[PROBLEM DESCRIPTION] Using the text on front trees below, explain in one or two sentences why the matrix R2D100 is brought in as an example.

File: fronttrees.tex

package info (click to toggle)
spooles 2.2-9
links: PTS, VCS
area: main
in suites: wheezy
size: 19,012 kB
sloc: ansic: 146,834; csh: 3,615; makefile: 2,040; perl: 74
file content (579 lines) | stat: -rw-r--r-- 23,674 bytes
parent folder | download | duplicates (7)
\section{Front Trees}
\label{section:front-trees}
\par
To illustrate the different types of front trees, and their
transformations we do for the sake of efficiency,
we will use an an example the matrix R2D100, a matrix generated by
first randomly triangulating the unit square with 100 grid points.
The resulting matrix has 100 rows and columns.
We ordered the matrix using a generalized nested dissection
algorithm from the {\bf SPOOLES} library. 
On the left in Figure~\ref{fig:R2D100} is the triangulation.
On the right we have labeled the grid points with their place in
the nested dissection ordering.
Note that vertices 90 through 99 form a separator of the graph.
Vertices 0 through 47 are found on the right of the separator, 
vertices 48 through 89 are found on the left
\par
\begin{figure}[htbp]
\caption{R2D100: randomly triangulated, 100 grid points}
\label{fig:R2D100}
\begin{center}
\mbox{
\psfig{file=R2D100.eps,width=3.0in,height=3.00in}
}
\mbox{
\psfig{file=R2D100perm.eps,width=3.0in,height=3.00in}
}
\end{center}
\end{figure}
\par
\subsection{Vertex elimination trees}
\label{subsection:vtx-elim}
\par
Recall that the four ordering methods from
Section~\ref{section:ordering} return an {\tt ETree} object.
% In addition to the tree structure, an {\tt  ETree} object contains 
% other information: the number of internal and external rows 
% and columns to a
% front, and a map from each row and column to the front it belongs in.
There is another way to construct a tree using the {\tt Graph} object
and the permutation vectors.
The following code fragment shows how to do this.

[DATA LISTING]
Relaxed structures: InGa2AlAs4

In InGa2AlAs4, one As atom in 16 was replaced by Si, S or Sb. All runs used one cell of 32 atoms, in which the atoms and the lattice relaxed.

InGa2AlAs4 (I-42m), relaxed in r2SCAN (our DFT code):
---
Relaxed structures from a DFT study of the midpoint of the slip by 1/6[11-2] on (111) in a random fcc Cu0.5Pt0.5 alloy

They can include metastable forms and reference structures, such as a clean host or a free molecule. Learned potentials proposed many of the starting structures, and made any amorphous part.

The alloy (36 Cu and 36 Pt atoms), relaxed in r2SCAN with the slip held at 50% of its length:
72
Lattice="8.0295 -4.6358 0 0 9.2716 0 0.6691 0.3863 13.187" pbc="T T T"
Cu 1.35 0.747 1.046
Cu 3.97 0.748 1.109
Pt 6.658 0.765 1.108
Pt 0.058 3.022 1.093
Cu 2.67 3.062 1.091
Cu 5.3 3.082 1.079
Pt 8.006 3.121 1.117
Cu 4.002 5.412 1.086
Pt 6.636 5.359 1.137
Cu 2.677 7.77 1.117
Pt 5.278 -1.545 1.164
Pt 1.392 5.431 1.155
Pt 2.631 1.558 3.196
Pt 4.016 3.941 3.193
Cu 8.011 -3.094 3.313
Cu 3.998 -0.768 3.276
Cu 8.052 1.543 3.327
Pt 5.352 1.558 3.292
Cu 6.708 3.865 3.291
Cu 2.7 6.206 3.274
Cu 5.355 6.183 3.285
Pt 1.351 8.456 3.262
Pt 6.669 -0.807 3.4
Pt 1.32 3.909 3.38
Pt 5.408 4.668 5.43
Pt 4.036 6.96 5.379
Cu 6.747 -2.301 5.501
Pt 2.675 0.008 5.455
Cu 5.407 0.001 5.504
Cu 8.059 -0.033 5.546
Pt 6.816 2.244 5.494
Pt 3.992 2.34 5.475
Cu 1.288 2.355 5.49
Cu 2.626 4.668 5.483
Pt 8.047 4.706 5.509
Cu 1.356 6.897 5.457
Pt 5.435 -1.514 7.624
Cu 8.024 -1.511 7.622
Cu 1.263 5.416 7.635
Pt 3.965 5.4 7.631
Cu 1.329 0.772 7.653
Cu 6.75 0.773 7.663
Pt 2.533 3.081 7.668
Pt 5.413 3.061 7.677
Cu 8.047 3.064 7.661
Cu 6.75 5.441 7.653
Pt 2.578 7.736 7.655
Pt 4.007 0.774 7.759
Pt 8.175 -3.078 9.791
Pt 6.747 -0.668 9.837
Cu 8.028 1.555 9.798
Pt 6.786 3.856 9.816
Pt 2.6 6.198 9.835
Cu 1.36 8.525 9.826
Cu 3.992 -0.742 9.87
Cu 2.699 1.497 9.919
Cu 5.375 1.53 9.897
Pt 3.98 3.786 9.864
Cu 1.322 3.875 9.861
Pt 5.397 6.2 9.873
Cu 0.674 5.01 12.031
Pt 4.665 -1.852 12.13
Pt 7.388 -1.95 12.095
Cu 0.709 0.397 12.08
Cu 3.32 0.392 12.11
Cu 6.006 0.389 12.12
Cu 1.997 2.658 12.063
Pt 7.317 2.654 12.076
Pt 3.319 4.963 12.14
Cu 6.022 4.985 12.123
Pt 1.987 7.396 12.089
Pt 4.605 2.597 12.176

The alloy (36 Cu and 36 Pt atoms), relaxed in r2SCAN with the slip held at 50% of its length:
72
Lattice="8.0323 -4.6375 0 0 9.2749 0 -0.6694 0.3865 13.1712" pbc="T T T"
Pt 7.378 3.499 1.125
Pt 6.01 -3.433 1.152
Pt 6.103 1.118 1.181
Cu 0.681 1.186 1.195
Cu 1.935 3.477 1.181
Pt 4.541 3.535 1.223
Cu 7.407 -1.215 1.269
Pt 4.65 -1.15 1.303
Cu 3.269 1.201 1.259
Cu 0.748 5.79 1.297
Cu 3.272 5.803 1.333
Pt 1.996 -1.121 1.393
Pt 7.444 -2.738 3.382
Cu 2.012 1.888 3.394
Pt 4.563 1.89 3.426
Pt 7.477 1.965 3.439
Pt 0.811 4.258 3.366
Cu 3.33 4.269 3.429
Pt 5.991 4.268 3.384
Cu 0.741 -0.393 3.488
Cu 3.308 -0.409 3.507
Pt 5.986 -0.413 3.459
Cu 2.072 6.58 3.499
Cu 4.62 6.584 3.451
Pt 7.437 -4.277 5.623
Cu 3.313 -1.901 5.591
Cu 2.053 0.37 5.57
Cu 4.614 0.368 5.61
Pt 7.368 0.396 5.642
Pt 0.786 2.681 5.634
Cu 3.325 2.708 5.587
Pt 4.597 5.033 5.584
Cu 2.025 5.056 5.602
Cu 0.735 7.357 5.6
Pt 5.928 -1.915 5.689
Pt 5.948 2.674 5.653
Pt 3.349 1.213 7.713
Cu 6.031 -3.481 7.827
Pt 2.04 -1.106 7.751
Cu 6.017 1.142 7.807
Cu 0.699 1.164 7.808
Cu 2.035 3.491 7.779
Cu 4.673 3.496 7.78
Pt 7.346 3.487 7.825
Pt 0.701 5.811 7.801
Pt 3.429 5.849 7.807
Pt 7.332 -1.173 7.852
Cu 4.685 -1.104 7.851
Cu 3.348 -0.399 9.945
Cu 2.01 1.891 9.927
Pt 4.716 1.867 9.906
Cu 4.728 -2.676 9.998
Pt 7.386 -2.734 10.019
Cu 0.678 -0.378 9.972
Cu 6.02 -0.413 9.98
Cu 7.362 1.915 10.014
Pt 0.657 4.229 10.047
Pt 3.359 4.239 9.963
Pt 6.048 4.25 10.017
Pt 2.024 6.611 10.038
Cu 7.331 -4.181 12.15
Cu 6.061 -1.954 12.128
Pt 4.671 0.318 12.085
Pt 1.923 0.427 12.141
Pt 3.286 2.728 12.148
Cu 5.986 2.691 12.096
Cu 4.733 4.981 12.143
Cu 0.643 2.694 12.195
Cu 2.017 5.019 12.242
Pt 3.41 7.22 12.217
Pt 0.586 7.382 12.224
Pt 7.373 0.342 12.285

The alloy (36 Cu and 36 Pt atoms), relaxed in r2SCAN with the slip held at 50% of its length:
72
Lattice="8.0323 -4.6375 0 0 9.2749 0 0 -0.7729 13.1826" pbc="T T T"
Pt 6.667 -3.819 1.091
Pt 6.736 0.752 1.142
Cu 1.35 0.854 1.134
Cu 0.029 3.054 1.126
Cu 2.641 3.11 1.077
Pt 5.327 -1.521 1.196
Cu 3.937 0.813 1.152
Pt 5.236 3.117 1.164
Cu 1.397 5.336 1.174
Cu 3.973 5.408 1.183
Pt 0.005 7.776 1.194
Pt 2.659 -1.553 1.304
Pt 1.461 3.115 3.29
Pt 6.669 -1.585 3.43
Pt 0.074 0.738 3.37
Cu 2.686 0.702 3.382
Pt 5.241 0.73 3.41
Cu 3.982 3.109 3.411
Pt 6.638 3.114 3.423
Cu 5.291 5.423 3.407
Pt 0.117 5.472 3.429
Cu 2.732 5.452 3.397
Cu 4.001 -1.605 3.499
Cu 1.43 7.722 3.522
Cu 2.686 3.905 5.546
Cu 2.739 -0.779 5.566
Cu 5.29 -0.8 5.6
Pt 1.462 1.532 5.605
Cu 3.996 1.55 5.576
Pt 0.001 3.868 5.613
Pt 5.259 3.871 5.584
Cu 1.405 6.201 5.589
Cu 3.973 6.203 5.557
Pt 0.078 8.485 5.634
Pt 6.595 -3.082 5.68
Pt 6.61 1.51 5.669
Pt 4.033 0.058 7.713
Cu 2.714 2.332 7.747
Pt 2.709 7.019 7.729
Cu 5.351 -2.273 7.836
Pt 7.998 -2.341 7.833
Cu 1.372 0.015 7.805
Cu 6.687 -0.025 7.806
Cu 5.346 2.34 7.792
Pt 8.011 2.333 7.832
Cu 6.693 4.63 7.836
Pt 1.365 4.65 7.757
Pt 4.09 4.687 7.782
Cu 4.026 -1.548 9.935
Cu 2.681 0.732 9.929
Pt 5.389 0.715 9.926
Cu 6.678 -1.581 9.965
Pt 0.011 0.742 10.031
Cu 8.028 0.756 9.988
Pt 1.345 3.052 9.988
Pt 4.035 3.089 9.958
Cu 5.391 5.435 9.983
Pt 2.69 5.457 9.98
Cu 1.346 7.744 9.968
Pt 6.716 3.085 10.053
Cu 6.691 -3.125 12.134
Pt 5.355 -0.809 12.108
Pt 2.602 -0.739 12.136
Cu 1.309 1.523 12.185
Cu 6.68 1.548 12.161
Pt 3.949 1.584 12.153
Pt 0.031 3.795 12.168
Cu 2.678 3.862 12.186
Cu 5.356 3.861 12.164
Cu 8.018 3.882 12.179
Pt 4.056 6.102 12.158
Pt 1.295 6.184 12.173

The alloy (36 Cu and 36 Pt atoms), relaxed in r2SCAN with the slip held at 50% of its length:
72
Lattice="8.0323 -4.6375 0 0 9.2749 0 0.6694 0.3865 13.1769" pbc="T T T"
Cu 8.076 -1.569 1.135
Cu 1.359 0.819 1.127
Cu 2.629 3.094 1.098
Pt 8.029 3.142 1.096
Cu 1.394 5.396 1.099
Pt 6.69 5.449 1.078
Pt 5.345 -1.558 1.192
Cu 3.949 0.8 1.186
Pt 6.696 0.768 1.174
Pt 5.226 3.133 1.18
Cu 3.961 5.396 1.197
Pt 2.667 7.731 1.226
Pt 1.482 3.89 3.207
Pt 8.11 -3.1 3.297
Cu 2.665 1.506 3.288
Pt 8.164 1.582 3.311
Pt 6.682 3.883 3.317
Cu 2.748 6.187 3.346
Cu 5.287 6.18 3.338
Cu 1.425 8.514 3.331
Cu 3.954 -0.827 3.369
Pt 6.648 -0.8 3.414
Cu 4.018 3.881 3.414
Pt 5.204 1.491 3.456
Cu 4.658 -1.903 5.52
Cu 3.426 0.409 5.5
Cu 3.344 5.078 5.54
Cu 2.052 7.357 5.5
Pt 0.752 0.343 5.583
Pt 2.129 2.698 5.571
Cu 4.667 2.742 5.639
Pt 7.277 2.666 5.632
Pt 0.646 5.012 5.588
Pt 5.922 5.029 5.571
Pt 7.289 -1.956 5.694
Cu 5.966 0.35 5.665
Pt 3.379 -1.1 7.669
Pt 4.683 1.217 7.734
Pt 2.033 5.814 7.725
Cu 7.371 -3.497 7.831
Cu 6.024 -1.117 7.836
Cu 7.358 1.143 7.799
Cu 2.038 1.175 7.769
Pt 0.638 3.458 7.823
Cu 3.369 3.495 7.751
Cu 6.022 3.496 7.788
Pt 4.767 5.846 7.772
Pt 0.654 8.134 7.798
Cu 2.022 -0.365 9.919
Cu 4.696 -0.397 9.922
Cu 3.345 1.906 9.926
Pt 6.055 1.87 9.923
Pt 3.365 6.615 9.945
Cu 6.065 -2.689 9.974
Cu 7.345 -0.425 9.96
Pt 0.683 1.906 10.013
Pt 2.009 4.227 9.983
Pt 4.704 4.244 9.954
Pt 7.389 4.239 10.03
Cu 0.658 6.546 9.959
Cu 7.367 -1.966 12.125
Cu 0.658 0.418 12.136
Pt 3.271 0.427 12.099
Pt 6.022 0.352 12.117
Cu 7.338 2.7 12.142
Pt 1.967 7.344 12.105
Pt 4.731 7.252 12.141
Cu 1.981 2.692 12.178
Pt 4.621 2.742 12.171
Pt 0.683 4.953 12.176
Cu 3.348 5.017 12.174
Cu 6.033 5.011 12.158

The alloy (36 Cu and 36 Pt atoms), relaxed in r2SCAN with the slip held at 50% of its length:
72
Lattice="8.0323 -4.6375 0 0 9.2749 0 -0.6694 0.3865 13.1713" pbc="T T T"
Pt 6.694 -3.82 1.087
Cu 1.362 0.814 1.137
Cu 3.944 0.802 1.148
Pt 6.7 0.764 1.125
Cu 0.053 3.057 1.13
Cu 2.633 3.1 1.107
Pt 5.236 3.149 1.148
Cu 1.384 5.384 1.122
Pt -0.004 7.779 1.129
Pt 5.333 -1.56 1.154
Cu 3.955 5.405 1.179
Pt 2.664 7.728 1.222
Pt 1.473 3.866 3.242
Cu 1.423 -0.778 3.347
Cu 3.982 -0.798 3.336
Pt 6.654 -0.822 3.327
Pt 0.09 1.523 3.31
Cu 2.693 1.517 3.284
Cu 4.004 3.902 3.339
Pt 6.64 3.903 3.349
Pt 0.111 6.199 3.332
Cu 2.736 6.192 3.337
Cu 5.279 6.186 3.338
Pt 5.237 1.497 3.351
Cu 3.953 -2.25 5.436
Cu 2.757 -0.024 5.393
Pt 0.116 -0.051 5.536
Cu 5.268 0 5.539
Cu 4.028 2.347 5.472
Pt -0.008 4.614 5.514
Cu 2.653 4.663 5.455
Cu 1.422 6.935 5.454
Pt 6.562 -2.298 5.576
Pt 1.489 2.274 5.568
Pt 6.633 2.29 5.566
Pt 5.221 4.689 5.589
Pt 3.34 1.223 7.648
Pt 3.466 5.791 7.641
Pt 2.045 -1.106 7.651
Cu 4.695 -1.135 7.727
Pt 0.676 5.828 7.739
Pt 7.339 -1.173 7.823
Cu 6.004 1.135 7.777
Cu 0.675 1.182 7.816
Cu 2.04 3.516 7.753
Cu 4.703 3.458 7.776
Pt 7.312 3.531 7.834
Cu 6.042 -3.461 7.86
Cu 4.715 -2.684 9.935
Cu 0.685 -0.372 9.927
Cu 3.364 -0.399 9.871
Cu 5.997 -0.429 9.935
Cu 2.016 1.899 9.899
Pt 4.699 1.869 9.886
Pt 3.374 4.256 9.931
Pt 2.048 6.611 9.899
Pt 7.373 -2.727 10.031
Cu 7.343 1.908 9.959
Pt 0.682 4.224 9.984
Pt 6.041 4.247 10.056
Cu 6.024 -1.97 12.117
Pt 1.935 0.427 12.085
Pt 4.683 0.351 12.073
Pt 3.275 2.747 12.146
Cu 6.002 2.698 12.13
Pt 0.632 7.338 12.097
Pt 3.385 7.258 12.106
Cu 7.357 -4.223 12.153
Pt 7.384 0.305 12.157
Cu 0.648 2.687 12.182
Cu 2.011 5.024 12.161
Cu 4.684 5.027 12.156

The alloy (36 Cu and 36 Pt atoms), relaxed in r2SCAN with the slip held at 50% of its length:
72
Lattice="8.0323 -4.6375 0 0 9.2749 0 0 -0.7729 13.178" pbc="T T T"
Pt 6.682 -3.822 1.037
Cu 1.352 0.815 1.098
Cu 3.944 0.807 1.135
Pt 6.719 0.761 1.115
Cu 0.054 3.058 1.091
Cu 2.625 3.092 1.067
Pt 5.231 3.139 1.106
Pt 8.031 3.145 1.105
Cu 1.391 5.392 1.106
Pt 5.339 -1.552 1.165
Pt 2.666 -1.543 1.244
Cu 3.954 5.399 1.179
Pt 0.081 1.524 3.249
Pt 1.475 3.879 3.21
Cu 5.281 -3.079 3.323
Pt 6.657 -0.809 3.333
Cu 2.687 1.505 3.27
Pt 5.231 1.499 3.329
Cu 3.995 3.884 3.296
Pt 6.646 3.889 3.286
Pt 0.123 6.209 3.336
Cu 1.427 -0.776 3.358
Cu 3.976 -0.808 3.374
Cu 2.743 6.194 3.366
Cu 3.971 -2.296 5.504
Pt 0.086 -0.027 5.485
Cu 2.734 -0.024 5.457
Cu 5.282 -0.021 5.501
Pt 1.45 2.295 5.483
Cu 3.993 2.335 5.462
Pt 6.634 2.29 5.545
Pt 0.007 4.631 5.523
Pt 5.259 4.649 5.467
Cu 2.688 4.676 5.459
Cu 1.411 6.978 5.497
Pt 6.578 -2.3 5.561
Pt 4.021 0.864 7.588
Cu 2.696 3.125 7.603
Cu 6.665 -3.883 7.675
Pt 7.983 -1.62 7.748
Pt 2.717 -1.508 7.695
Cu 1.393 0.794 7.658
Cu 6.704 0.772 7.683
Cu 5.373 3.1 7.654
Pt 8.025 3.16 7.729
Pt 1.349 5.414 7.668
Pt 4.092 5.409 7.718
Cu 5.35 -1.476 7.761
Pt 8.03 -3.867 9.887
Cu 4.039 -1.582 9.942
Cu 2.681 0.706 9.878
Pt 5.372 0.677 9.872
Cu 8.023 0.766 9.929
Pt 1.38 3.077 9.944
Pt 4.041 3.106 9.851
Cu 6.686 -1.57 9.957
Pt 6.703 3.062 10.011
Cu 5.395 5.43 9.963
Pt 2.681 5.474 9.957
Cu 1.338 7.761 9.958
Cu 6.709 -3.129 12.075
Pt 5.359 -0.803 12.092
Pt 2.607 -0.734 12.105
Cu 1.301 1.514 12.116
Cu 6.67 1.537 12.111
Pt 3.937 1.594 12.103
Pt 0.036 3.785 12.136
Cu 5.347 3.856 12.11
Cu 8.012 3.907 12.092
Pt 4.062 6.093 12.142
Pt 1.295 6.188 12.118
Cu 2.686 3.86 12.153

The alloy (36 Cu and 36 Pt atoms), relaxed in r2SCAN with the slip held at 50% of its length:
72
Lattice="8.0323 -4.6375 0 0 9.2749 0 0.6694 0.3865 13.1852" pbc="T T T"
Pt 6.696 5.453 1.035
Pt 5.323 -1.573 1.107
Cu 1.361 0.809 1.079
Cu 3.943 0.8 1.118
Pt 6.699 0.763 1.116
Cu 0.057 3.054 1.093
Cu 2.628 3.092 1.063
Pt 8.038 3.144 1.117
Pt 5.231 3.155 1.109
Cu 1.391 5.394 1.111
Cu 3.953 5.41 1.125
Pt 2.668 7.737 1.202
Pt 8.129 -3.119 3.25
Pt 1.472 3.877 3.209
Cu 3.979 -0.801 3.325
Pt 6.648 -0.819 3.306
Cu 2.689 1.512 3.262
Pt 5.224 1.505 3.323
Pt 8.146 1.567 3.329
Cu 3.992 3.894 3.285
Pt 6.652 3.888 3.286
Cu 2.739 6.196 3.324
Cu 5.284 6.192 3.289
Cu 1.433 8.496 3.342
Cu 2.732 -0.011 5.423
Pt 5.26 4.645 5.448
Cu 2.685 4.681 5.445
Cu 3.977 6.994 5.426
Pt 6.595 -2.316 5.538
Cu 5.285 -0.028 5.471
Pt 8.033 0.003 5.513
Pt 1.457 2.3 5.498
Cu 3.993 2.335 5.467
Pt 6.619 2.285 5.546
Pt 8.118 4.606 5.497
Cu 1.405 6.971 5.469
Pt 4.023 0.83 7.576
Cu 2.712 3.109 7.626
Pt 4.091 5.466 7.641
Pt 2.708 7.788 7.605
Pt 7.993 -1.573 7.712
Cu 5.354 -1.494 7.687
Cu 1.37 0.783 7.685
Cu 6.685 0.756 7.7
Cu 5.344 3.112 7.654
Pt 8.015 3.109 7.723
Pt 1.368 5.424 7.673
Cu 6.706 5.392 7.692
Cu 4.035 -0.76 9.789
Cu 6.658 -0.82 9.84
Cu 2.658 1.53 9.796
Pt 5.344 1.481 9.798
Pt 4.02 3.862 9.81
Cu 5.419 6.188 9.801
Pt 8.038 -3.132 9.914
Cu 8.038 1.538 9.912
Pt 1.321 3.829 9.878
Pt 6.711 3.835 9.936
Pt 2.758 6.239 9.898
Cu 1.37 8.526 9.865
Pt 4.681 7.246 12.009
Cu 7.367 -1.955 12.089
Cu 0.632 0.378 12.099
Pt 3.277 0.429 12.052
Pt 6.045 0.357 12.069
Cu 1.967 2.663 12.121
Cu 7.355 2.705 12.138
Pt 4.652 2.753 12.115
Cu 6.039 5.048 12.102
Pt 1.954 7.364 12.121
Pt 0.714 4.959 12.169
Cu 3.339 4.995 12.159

[EXERCISE SOLUTION] The matrix R2D100 is used to illustrate the different types of front trees and their transformations, which are done for the sake of efficiency.